Plans to introduce a £20 million computerised smartcard payment system for West Midlands bus passengers should be put on hold for the forseeable future, according to the politician responsible for overseeing the initiative.
Len Clark, the lead member for buses on the Passenger Transport Authority, said there was no business case for the smartcards and he feared the system would put additional costs on to council tax bills.
His comments came after a WMPTA scrutiny committee highlighted a number of difficulties with smartcards, which Centro wants to introduce across the region in 2007.
T he committee report pointed out that there is currently no manufacturer able to provide the "off the shelf" technology needed to scan the cards of passengers as they get on and off buses.
The report also conceded that the scheme would not warrant a business case that would attract Government funding and there could be significant costs to the public sector. The only source of funding would be through borrowing by the seven West Midlands Councils.
Coun Clark (Con Birmingham Quinton) said: "In principle, the introduction of smart card system is to be welcomed but sorting out the fundamentals is a prerequisite to committing any public money. Centro haven't done that.
"At the moment we haven't even designed a system that meets the legal and technical requirements and the cost requirements.
"Until we have agreement with the operators to introduce a model that works we ought to be cautious and not be making grand public statements that we cannot deliver on.

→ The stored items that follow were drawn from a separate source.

compound & symmetry & system & experimental value & functional & atomic volume [A^3/atom] \\
\hline
RbSnInBr$_2$Cl$_4$ & C2 & - & - & r²SCAN & 35.1 \\
chalcopyrite AgAlSe$_2$ & - & at 0.5 GPa & AgAlSe2 (I-42d) at ambient pressure: volume 23.83 Å³/atom (diffraction) & GGA-PBEsol & 23.9 \\
BiCuSeO & P4/nmm & - & - & r²SCAN & 17.3 \\
HfZr3Pd2 & P4mm & at 2 GPa & - & WC & 19.1 \\
Zr$_2$NiP & Amm2 & - & - & GGA-PBEsol & 16.3 \\
ScPt$_2$Zn & I4/mmm & - & - & vdW-DF3-opt1 & 15.4 \\
InAl$_4$As$_2$Sb$_3$ & Cm & +2% uniaxial strain along [010] & - & PET-OMAD-S+D3(BJ) (machine-learned potential) & 26.7 \\
ZrNbP$_2$ & R3m & - & - & HSE & 17.0 \\
Pd$_3$Ir$_3$GeSi$_2$ & P$\bar{6}$ & - & - & LAK & 15.0 \\
TeSe$_3$O$_8$ & Ama2 & - & - & PET-OMat-S+D3(BJ) (machine-learned potential) & 15.3 \\
TiNiCuZn & F$\bar{4}$3m & - & - & r²SCAN & 12.7 \\
rock-salt ZnO & Fm-3m & +1% uniaxial strain along [001] & unstrained ZnO (P63mc): volume 11.90 Å³/atom (293 K, diffraction) & GGA-PBEsol & 9.8 \\
half-Heusler VFeSb & - & +0.5% uniaxial strain along [001] & - & PET-OMat-S (machine-learned potential) & 16.2 \\
ThOsH$_6$ & R$\bar{3}$m & +2% biaxial strain in the (10-10) plane & - & r²SCAN & 8.9 \\
CoNiRu$_4$ & P4/mmm & - & - & r²SCAN & 12.5 \\
LiRhS$_2$ & P$\bar{3}$m1 & - & - & WC & 15.6 \\
Pb$_5$SnS$_2$Te$_4$ & Pm & - & - & GGA-PBEsol & 30.3 \\
ilmenite-type ZnSnO$_3$ & R$\bar{3}$ & - & - & optB88-vdW & 12.0 \\
BaCuO$_2$ & Cmcm & - & - & MACE-MPA-0 (machine-learned potential) & 17.0 \\
Ta3V2 & Fmmm & - & - & LDA & 15.4 \\
perovskite LaLuO$_3$ & - & +2% biaxial strain in the (001) plane & - & GGA-PBEsol & 14.7 \\
SrLa2SnO6 & R-3 & - & - & r²SCAN & 15.6 \\
Pt$_2$CdZn & P4/mmm & - & volume 15.22 Å³/atom (diffraction) & r2SCAN+D3(BJ)-ATM+SOC & 15.4 \\
SrGa$_4$S$_7$ & C2/c & - & - & HSE & 24.8 \\
2H-SiC & P63mc & - & volume 10.34 Å³/atom (diffraction) & Tersoff (force field) & 10.4 \\
YAuGe & P63mc & - & volume 20.52 Å³/atom (diffraction) & LDA & 19.8 \\
BaThF6 & Fm-3m & - & - & GGA-PBEsol & 27.6 \\
Al$_2$BAs$_3$ & I$\bar{4}$m2 & - & - & PET-OMAD-S+D3(BJ) (machine-learned potential) & 19.1 \\
GaAlSb$_2$ & R3m & +1.2% biaxial strain in the (0001) plane & - & WC & 29.3 \\
MgRh$_5$ & P$\bar{6}$2m & +2% biaxial strain in the (0001) plane & - & r2SCAN+D3(BJ) & 14.2 \\
Se$_4$O$_9$ & R$\bar{3}$ & -3% biaxial strain in the (0001) plane & - & r2SCAN+D3(BJ)-ATM & 12.1 \\
Cu2ZnSnSe4 & P-42m & - & Cu2ZnSnSe4 (I-42m): volume 22.93 Å³/atom (diffraction) & rev-vdW-DF2 & 23.5 \\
DFT results

| formula | symmetry | case | method | surface energy σ [J m-2] |
|---|---|---|---|---|
| Ba12Zn12PdZrS28 | I4/m | (110) surface | r²SCAN | 0.55 |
(101) LaPdBi2 surface (#129), 8.4 Å thick | r²SCAN+SOC | DOS near EF (about ±0.2 eV): 0.669 states/eV per atom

Compound, Symmetry, Case, Method, Calculated bandgap energy [eV], experiment
W3TiS6Se2, P3m1, -, PBE+D3(BJ), 0.00, -
trigonal GeBi4Te7, "P-3m1, No. 164", -, DFT (LDA), 0.34, "band gap 0.21 eV (powder, temperature dependence of resistivity in the intrinsic region)"
TiSe2, -, "isolated sheet, on the lattice of SnSe2", hybrid DFT (HSE06), 1.00, -
rhombohedral MgPbSeTe, "R3m, No. 160", -, PW91, 0.57, -
In4O4SeS, P-6m2, -, DFT-PBEsol, 0.00, -
hexagonal FeI3, "P6_3/mcm, No. 193", -, DFT (LDA), 0.00, -
alpha-Si3N4, "P31c, No. 159", "-3% biaxial strain in the (0001) plane, other dimensions held", mBJ, 6.47, "unstrained Si3N4 (P31c): optical gap 5.6 eV (powder, diffuse reflectance edge)"
monoclinic NbFeSe4, "Cm, No. 8", +1% biaxial strain in the (100) plane, DFT (r2SCAN), 0.00, -
tetragonal ZnLi, "P4_2/mmc, No. 131", -, DFT-PBEsol, 0.00, -
CsH2PO4, P21/m, "-4.5% uniaxial strain along [001], other dimensions held", hybrid DFT (HSE06), 7.31, -
hexagonal ordered In0.5Ga0.5S, "P-6m2, No. 187", -, PBE+D3(BJ), 1.01, -
monoclinic TaGaTe4, "P2/m, No. 10", on the lattice of GaVTe4, DFT (LDA), 0.00, -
PBEsol predicts that GaAl₂B₂N₅ (space group Cm) (under uniaxial strain of -2% in the [001] direction) has a me* of 0.45 m_e. PBE gives Ag₉InSnSb (space group P4mm) a volume per atom of 19 Å³/atom. PBEsol predicts that CdSn2O5 (space group Cmcm) (on the lattice of ZnSn2O5) (remark: doubtful) has a directionally averaged hole effective mass (harmonic mean) of 1.202 m_e. PBE gives Mn₃Co₃Sn₂ (space group Amm2) ((001)-plane biaxial strain: -3%) a magnetic moment of 1.3 Bohr magnetons per atom.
Computed values

* YCo$_{3}$Ga$_{2}$ in P6/mmm, hexagonal, Ga$_{\mathrm{i}}^{0}$ center, 36-atom cell, chemical potentials of the pure elements: HSE06 (remark: doubtful: it includes the strain energy of another functional's geometry) formation energy 1.1 eV
* Ir$_{7}$Zn in Fm$\bar{3}$m, cubic, C$_{\mathrm{i}}^{0}$ center, 32-site supercell, μ_Ir at the Ir-rich limit: r2SCAN (remark: doubtful) formation energy 1.5 eV
* BaCdOSe in P63mc, neutral Cd interstitial, 32-atom cell, from the pure elements: MACE-MPA-0 (machine-learned potential) formation energy 2.2 eV
* NbPd$_{14}$Au in P4/mmm, tetragonal, Au$_{\mathrm{Pd}}^{0}$ center (site 2 of 5), 32-atom cell, chemical potentials of the pure elements: r2SCAN formation energy -0.3 eV
* Mg3CdZn2O6 in C222, neutral Zn vacancy, 48-atom cell, from the pure elements: r2SCAN formation energy 6.6 eV
* BaCuSi in P4/nmm, tetragonal, V$_{\mathrm{Si}}^{0}$ center, 24-atom cell, chemical potentials of the pure elements: rMS-RPBEl (remark: doubtful: it includes the strain energy of another functional's geometry) formation energy 1.3 eV
* Ti5B2Se in I4/mcm, neutral Se-on-Ti antisite (3-fold site), 32-atom cell, from the pure elements: PBEsol formation energy 1.4 eV
* BiSb$_{5}$Se$_{6}$Te$_{3}$ in P1, triclinic, V$_{\mathrm{Te}}^{0}$ center (next to 1 Bi and 5 Sb), 30-atom cell, chemical potentials of the pure elements: optPBE-vdW (remark: doubtful: it includes the strain energy of another functional's geometry) formation energy 1.3 eV
* Mg$_{3}$Ag$_{2}$Al$_{7}$ in R$\bar{3}$m, rhombohedral, V$_{\mathrm{Mg}}^{0}$ center (20-fold site), 48-atom cell, chemical potentials of the pure elements: PET-OMat-S (machine-learned potential) formation energy 0.8 eV
* Sc5Pd4Zn in P4/mmm, neutral Sc-on-Zn antisite, 40-atom cell, from the pure elements: PBEsol formation energy 1.7 eV
* MgScCu2Ga2 in P-3m1, neutral Mg vacancy, 36-atom cell, from the pure elements: r2SCAN+rVV10 formation energy 2.0 eV
* ordered Ta$_{0.5}$Nb$_{0.5}$P in C2, monoclinic, V$_{\mathrm{Nb}}^{0}$ center (site 2 of 2), 36-atom cell, chemical potentials of the pure elements: HSE06 (remark: doubtful: it includes the strain energy of another functional's geometry) formation energy 5.4 eV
DFT results

Formula	Symmetry	System	Functional	Remark	Result
BaAg$_2$Te$_2$	Pnma	(001) surface, outermost layer BaTe, subsurface Ag, from the bulk band edges	HSE	-	electron affinity (EA) 2.34 eV
CaSc$_2$TiO$_6$	R3	Ti vacancy	r²SCAN with HSE06 band edges	-	emission linewidth at 300 K for electron capture by the -3 charge state 0.63 eV
chalcopyrite InAlAs2	I-42d	In on Al's site, in the growth that favours it most	r²SCAN+rVV10 with HSE06 band edges	-	energy of formation for net charge 0 with the electron chemical potential at the VBM 0.10 eV
Ba$_5$Ga$_5$Sn	P$\bar{6}$m2	(10$\bar{1}$0) surface, outermost layer a half layer of Ba, subsurface 2 Ga	r²SCAN	-	work function Φ 1.98 eV
chalcopyrite BeGeN$_2$	-	Ge vacancy	r²SCAN with HSE06 band edges	-	N$_{unpaired}$ (q = -3) 1; N$_{unpaired}$ (q = -4) 0.00
Tb$_4$N$_2$Se$_3$	C2/m	neutral N vacancy, N-rich	r²SCAN	-	formation energy before geometry optimization 4.35 eV
ordered In$_{0.125}$Al$_{0.875}$N	Cm	Si substitutional on Al, 4b site (0.25, 0.25, 0.5), in equilibrium with the compound's decomposition products	r²SCAN with HSE06 band edges	-	E$_{form}$ (E$_F$ at midgap) -0.02 eV
LiBiO$_2$	P4/nmm	-	r²SCAN+rVV10	-	E$_{form}$ -1.58 eV per atom
YAl$_2$Ge$_2$	P$\bar{3}$m1	neutral Al vacancy, Al-rich	r²SCAN	-	formation energy before geometry optimization 0.20 eV
Na$_2$BeSiO$_4$	P2$_1$/c	Al substitutional on Be	r²SCAN with HSE06 band edges	further charges may be stable	N$_{unpaired}$ (q = +1) 0.00; N$_{unpaired}$ (q = 0) 1
BeSe$_{0.108}$S$_{0.892}$	F$\bar{4}$3m	randomly mixed alloy	r²SCAN	-	average Be–S bond length 2.11 Å; average Be–Se bond length 2.20 Å
HgRh$_2$Se$_4$	Fd$\bar{3}$m	La substitutional on Hg	DD-RSH-CAM	further charges may be stable	donor level (+/0) above E$_v$ 0.92 eV; donor level (+/0) below E$_c$ 0.01 eV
{"compound": "Bi3Se4", "space_group": "R-3m, rhombohedral", "system": "-2% uniaxial strain along [0001]", "method": "rev-vdW-DF2", "density of states within about 0.2 eV of the Fermi energy [states/eV per atom]": 0.406, "ΔE vs. the undeformed cell [meV/atom]": 0.771, "uniaxial stress (+ tensile, − compressive) [GPa]": -0.451}
{"compound": "MoRuIrO6", "space_group": "P-3m1, trigonal", "system": "P-3m1 order with 0% unlike pairs", "method": "GGA-PBEsol", "V/N [Å^3/atom]": 9.6}
{"compound": "beta-cristobalite SiO2", "space_group": "I-42d, tetragonal", "system": "+6.75% shear strain between [100] and [001]", "method": "r²SCAN", "theoretical smallest direct gap [eV]": 6.444, "experiment": "unstrained SiO2 (P42/mnm): optical gap 8.75 eV (single crystal, 290 K, optical absorption threshold)"}
{"compound": "Al2PAs", "space_group": "Pmn21, orthorhombic", "system": "-1.2% uniaxial strain along [010]", "method": "GW (G0W0@HSE06)", "theoretical energy band gap [eV]": 2.44}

First-principles data

Compound & Case & Functional & Remark & Dissolution energy with respect to a free Ag atom [eV] \\
\hline
excess Ag atom in non-crystalline Na$_2$Si$_2$O$_5$ & total charge +2, E$_F$ halfway between the band edges, sample mean over cells with the metal at each cell's lowest-energy site & DD-PBE0 on r2SCAN geometries & not checked against measurements; a learned potential made the glass & 0.78 \\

Q: What does r2SCAN give for Ir4Ru5Ni (P4/mmm)?
A: The crystal density is 16.31 g/cm³, the average distance from each atom to its closest neighbor is 2.651 Å, the unit cell dimension a is 2.690 Å, the lattice parameter c is 18.76 Å and the mean distance d_avg of the 12 nearest atoms from the Ru site is 2.678 Å.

[PBEsol on r2SCAN geometries] an extra Mg atom in amorphous sp²-bonded BN, Fermi level at mid-gap (remark: not checked against measurements; the glass is a bond-switching model; no lower charge was tried; this method may prefer other sites): most stable charge state = 0.00 e
[r2SCAN+rVV10 on r2SCAN geometries] interstitial Zn in a-SiCN:H with 39 at.% H, EF = Eg/2 above the VBM (remark: not checked against measurements; the glass is a bond-switching model; no lower charge was tried): most stable charge state = 0.00 e
[HSE06 on r2SCAN geometries] indium(III) phosphide (space group F-43m), Si_In at the P core of the 30° Shockley partial dislocation, Burgers vector 1/6⟨112⟩, line along ⟨110⟩, glide plane (111), core structure: glide set, with its core atoms paired along the line, one defect per 16.7 Å of line (remark: not checked against measurements): most stable charge state (at the core, Fermi level at mid-gap) = 1 e, most stable charge state (in the bulk, Fermi level at mid-gap) = 1 e
[HSE06 on r2SCAN geometries] carbon (space group Fd-3m), C-site Sn at a full 60° dislocation, Burgers vector 1/2⟨110⟩, line along ⟨110⟩, glide plane (111), core structure: glide set, with a 5/7 ring and its core atoms paired along the line, one defect per 10.1 Å of line (remark: not checked against measurements): most stable charge state (at the core, Fermi level at mid-gap) = 0.00 e, most stable charge state (in the bulk, Fermi level at mid-gap) = 0.00 e, transition level above the bulk valence band (0/-1, at the core) = 3.02 eV, transition level above the bulk valence band (-1/-2, at the core) = 4.12 eV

DFT results

Crystal & Space group & measured & Functional & Cell volume per atom [Å^3/atom] \\
\hline
rhombohedral Mn2AlCr3Se8 & R-3m & - & r2SCAN+rVV10 & 21.4 \\
rhombohedral CdIn4Sb4S & R3m & - & r²SCAN & 33.4 \\
antiperovskite Mn3SnN & - & - & r²SCAN & 13.7 \\
monoclinic SrIrO4 & C2/c & - & r²SCAN & 15.1 \\
defect chalcopyrite CdGa2S4 & I-4 & volume = 22.37 Å³/atom (diffraction) & r2SCAN+U & 22.8 \\
rock-salt ScSe & Fm-3m & volume = 20.09 Å³/atom (diffraction) & r²SCAN & 20.4 \\
orthorhombic RbCu2S3 & Cmcm & - & r²SCAN & 21.9 \\
orthorhombic PrInO3 & Pnma & - & r2SCAN+rVV10 & 13.7 \\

"We should not be introducing smartcards simply because it is a good idea. We have to have a business case and we haven't got one."
Coun Clark claimed that Labour councillors were attempting to steamroller the issue through the Passenger Transport Authority.
Coun Clark said: "This is part of the cost of having a coalition running the PTA. Labour want smartcards as soon as possible but the Conservatives are much more circumspect.
"My fear is that the costs will spiral and that the system will not make buses more attractive for passengers.
"In fact, it may have the opposite effect since most buses have single entrances and it would be difficult for people getting on and off at the same time to be scanned.
"It would lengthen journey times because the buses would have to stop longer," Mr Clark added.
A Centro spokesman said: "We are looking at funding options which will then be presented for members to decide the best way forward."